## Work request
From the records below, extract only the lines running from the line with "MACE-MPA-0 (machine-learned potential) run on trigonal" to the line with "MACE-MPA-0 (machine-learned potential) run on tetragonal", both lines included, reproducing them exactly.

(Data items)

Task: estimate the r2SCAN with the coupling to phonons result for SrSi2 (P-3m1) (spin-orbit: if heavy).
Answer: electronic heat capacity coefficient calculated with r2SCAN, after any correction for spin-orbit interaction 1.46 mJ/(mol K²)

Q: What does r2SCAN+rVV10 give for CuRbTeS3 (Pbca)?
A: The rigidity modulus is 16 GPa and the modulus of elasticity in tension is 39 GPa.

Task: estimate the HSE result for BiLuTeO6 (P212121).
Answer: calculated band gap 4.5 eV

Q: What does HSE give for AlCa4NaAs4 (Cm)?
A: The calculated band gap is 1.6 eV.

---

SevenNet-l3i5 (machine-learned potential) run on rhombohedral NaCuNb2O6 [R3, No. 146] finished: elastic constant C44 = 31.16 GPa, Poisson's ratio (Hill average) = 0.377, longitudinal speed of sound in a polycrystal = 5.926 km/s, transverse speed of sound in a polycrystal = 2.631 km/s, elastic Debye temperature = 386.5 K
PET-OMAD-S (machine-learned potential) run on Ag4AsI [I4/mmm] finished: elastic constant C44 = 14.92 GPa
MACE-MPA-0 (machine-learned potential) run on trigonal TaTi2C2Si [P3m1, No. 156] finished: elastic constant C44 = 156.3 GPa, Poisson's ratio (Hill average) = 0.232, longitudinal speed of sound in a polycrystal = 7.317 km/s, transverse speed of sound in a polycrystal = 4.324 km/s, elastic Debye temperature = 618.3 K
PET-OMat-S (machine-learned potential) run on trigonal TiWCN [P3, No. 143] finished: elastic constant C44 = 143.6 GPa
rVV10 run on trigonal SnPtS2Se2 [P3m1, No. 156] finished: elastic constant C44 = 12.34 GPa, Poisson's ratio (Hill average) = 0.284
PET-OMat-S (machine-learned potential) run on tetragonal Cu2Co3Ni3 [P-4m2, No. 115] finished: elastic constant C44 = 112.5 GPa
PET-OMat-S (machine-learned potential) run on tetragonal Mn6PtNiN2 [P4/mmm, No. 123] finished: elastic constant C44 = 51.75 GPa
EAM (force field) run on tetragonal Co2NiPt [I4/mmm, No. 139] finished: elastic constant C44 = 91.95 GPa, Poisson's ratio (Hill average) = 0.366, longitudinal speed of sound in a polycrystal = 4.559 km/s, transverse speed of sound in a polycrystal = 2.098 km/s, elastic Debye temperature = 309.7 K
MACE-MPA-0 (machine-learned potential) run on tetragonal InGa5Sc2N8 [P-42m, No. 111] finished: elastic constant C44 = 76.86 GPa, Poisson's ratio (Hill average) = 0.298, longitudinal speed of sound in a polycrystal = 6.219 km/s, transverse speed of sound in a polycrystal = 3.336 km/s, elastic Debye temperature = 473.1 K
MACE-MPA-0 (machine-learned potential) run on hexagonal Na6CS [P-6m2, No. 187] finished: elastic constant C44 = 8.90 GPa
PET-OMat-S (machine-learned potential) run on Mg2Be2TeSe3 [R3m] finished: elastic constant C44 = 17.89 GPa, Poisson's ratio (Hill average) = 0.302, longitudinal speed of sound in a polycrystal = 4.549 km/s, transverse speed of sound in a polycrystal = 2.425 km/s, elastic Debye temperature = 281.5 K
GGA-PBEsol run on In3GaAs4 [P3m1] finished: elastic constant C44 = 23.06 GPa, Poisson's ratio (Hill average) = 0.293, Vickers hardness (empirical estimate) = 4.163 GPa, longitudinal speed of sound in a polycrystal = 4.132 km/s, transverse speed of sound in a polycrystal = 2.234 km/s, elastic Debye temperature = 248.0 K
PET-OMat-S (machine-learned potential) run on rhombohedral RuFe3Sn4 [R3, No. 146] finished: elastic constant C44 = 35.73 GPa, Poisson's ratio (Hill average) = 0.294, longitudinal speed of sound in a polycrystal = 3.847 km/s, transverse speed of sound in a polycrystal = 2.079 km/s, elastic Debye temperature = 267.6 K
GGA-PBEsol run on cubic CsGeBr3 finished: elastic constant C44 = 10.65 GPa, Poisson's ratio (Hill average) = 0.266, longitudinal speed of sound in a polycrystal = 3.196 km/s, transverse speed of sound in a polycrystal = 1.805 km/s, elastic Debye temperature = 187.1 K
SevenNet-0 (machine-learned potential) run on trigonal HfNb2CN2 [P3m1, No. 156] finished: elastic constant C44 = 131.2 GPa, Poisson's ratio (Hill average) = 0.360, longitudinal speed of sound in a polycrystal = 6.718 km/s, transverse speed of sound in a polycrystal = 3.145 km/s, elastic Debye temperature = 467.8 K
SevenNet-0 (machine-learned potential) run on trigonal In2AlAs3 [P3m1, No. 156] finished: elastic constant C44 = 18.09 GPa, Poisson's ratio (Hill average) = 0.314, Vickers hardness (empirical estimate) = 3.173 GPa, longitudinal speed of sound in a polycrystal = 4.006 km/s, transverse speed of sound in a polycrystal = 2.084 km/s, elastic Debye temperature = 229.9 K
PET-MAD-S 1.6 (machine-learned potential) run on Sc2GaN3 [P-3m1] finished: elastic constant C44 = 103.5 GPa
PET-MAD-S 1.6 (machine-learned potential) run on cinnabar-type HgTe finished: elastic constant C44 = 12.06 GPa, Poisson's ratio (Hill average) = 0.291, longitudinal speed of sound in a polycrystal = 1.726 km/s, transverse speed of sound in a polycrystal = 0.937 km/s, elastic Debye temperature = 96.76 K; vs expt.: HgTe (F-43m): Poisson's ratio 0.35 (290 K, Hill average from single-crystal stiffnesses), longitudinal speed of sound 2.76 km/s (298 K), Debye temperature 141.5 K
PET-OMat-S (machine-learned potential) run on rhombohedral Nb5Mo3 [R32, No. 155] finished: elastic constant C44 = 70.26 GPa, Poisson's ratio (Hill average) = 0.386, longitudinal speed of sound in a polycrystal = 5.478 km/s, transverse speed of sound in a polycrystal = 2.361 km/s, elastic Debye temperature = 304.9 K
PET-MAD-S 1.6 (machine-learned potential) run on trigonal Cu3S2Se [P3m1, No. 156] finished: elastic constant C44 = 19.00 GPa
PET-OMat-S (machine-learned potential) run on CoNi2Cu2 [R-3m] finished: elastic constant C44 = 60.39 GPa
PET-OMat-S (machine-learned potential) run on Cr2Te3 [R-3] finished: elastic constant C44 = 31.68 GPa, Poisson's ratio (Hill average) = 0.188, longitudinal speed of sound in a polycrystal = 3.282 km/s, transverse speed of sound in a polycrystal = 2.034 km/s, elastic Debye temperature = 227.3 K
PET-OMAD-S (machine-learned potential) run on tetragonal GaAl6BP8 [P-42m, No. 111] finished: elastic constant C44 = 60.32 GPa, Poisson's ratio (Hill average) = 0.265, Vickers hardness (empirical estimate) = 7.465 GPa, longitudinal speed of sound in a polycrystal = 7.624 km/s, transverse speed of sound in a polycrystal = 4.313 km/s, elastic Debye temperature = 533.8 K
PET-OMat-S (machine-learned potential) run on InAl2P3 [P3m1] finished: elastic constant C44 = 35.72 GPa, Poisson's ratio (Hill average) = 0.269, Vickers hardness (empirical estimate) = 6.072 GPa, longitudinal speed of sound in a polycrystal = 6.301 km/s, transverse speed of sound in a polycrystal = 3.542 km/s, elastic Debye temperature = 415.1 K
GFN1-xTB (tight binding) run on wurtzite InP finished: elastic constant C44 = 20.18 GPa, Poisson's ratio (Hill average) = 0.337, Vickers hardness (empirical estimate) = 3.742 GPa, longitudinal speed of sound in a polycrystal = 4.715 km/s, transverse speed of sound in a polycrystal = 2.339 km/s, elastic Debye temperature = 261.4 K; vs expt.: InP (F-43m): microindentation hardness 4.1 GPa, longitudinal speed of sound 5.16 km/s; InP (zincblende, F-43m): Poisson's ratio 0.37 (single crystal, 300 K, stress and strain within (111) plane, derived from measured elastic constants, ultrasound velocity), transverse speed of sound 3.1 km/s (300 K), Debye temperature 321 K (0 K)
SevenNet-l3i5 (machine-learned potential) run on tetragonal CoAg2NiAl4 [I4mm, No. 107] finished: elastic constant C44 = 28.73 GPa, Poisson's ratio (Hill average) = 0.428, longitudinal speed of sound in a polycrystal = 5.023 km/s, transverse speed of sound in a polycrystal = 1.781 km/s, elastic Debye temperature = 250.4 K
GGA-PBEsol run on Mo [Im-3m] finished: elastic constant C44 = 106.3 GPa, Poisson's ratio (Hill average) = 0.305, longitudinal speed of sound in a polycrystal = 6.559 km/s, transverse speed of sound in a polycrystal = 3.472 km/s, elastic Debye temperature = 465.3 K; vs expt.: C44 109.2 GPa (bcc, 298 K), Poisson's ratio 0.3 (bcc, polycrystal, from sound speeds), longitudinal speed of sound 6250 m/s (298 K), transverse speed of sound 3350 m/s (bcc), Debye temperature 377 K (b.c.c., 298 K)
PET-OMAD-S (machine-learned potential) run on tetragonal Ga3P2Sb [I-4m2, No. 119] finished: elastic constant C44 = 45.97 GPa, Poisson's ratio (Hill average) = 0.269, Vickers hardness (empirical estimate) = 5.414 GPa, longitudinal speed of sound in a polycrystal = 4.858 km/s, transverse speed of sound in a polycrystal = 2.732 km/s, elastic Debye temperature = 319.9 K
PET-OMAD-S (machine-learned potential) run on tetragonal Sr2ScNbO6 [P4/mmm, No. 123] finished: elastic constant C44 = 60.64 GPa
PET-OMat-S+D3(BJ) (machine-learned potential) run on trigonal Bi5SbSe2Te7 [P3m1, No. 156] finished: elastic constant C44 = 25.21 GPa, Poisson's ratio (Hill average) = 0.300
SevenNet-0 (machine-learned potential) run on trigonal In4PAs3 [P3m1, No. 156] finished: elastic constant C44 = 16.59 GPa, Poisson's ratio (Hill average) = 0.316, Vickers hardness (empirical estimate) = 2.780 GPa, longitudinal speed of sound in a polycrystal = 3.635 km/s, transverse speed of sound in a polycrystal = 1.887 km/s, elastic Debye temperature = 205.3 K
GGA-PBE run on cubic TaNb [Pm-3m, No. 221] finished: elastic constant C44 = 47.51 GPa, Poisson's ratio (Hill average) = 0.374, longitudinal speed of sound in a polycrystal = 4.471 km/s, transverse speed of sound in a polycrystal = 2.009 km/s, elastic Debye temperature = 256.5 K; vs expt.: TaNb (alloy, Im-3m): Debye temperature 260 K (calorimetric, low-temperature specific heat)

==

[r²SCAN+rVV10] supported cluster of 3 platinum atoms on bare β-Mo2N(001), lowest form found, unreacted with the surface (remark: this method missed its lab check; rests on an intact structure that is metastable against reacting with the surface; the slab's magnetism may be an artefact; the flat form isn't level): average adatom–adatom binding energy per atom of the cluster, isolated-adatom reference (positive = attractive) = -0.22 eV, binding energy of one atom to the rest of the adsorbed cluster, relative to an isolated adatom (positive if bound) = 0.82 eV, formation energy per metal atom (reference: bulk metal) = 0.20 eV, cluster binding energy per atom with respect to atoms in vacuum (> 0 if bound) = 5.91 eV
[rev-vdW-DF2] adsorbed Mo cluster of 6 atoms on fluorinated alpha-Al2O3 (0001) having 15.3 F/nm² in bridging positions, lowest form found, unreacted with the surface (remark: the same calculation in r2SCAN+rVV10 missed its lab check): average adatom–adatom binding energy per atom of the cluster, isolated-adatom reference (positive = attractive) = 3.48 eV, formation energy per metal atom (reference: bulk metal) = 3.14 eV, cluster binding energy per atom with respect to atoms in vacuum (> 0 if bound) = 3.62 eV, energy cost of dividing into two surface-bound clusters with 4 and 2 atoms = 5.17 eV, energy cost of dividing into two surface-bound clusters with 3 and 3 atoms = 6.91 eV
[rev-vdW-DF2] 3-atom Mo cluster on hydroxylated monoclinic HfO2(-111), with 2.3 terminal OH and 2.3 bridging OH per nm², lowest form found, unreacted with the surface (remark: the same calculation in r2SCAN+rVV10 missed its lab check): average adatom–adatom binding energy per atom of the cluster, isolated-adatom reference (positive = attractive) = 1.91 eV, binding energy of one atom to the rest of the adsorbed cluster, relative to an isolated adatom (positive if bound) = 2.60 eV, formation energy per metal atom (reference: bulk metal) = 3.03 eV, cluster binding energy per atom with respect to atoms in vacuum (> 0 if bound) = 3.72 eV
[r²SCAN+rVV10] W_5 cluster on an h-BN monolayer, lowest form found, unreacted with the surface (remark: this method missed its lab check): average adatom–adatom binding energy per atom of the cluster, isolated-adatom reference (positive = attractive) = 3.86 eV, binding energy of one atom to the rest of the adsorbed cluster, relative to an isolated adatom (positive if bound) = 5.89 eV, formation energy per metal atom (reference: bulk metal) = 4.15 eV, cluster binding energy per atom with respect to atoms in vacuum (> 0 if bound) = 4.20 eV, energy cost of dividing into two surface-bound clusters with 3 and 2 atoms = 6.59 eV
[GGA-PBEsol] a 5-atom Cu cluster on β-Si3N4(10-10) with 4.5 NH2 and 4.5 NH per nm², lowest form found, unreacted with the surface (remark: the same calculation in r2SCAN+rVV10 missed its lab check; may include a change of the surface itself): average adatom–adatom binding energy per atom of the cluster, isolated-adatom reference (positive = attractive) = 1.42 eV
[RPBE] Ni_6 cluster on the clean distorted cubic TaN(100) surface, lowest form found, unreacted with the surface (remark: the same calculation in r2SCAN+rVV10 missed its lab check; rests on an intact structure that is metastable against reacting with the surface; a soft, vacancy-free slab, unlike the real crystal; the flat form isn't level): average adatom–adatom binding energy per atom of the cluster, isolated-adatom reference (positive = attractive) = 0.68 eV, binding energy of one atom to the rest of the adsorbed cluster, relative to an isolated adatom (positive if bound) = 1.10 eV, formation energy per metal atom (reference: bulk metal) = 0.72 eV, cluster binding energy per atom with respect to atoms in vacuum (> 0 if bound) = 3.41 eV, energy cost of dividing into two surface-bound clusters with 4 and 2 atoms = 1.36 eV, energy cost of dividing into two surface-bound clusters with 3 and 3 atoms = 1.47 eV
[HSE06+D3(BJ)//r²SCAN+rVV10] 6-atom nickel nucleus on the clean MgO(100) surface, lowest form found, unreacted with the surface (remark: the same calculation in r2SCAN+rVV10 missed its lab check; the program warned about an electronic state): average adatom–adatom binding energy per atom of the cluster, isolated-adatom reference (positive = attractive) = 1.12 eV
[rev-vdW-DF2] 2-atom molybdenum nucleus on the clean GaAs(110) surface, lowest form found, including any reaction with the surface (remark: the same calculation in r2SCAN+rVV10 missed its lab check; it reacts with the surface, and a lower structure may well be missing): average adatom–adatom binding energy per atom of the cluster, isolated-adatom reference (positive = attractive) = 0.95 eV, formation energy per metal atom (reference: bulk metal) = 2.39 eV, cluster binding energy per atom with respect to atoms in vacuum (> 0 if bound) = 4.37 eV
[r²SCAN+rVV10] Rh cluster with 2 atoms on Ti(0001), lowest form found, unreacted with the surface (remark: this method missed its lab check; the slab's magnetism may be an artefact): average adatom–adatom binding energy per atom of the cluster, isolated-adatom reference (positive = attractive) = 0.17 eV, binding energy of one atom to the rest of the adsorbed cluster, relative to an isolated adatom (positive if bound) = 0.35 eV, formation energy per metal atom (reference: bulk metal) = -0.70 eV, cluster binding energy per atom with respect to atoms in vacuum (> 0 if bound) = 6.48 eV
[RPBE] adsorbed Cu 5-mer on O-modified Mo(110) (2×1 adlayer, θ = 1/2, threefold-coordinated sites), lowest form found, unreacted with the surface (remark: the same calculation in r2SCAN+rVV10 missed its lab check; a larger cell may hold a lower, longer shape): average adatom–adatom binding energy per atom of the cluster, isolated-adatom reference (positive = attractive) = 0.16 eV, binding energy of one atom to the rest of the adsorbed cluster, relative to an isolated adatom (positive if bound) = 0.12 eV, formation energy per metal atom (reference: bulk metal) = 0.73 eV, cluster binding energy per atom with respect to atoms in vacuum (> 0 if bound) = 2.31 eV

## Completed task
MACE-MPA-0 (machine-learned potential) run on trigonal TaTi2C2Si [P3m1, No. 156] finished: elastic constant C44 = 156.3 GPa, Poisson's ratio (Hill average) = 0.232, longitudinal speed of sound in a polycrystal = 7.317 km/s, transverse speed of sound in a polycrystal = 4.324 km/s, elastic Debye temperature = 618.3 K
PET-OMat-S (machine-learned potential) run on trigonal TiWCN [P3, No. 143] finished: elastic constant C44 = 143.6 GPa
rVV10 run on trigonal SnPtS2Se2 [P3m1, No. 156] finished: elastic constant C44 = 12.34 GPa, Poisson's ratio (Hill average) = 0.284
PET-OMat-S (machine-learned potential) run on tetragonal Cu2Co3Ni3 [P-4m2, No. 115] finished: elastic constant C44 = 112.5 GPa
PET-OMat-S (machine-learned potential) run on tetragonal Mn6PtNiN2 [P4/mmm, No. 123] finished: elastic constant C44 = 51.75 GPa
EAM (force field) run on tetragonal Co2NiPt [I4/mmm, No. 139] finished: elastic constant C44 = 91.95 GPa, Poisson's ratio (Hill average) = 0.366, longitudinal speed of sound in a polycrystal = 4.559 km/s, transverse speed of sound in a polycrystal = 2.098 km/s, elastic Debye temperature = 309.7 K
MACE-MPA-0 (machine-learned potential) run on tetragonal InGa5Sc2N8 [P-42m, No. 111] finished: elastic constant C44 = 76.86 GPa, Poisson's ratio (Hill average) = 0.298, longitudinal speed of sound in a polycrystal = 6.219 km/s, transverse speed of sound in a polycrystal = 3.336 km/s, elastic Debye temperature = 473.1 K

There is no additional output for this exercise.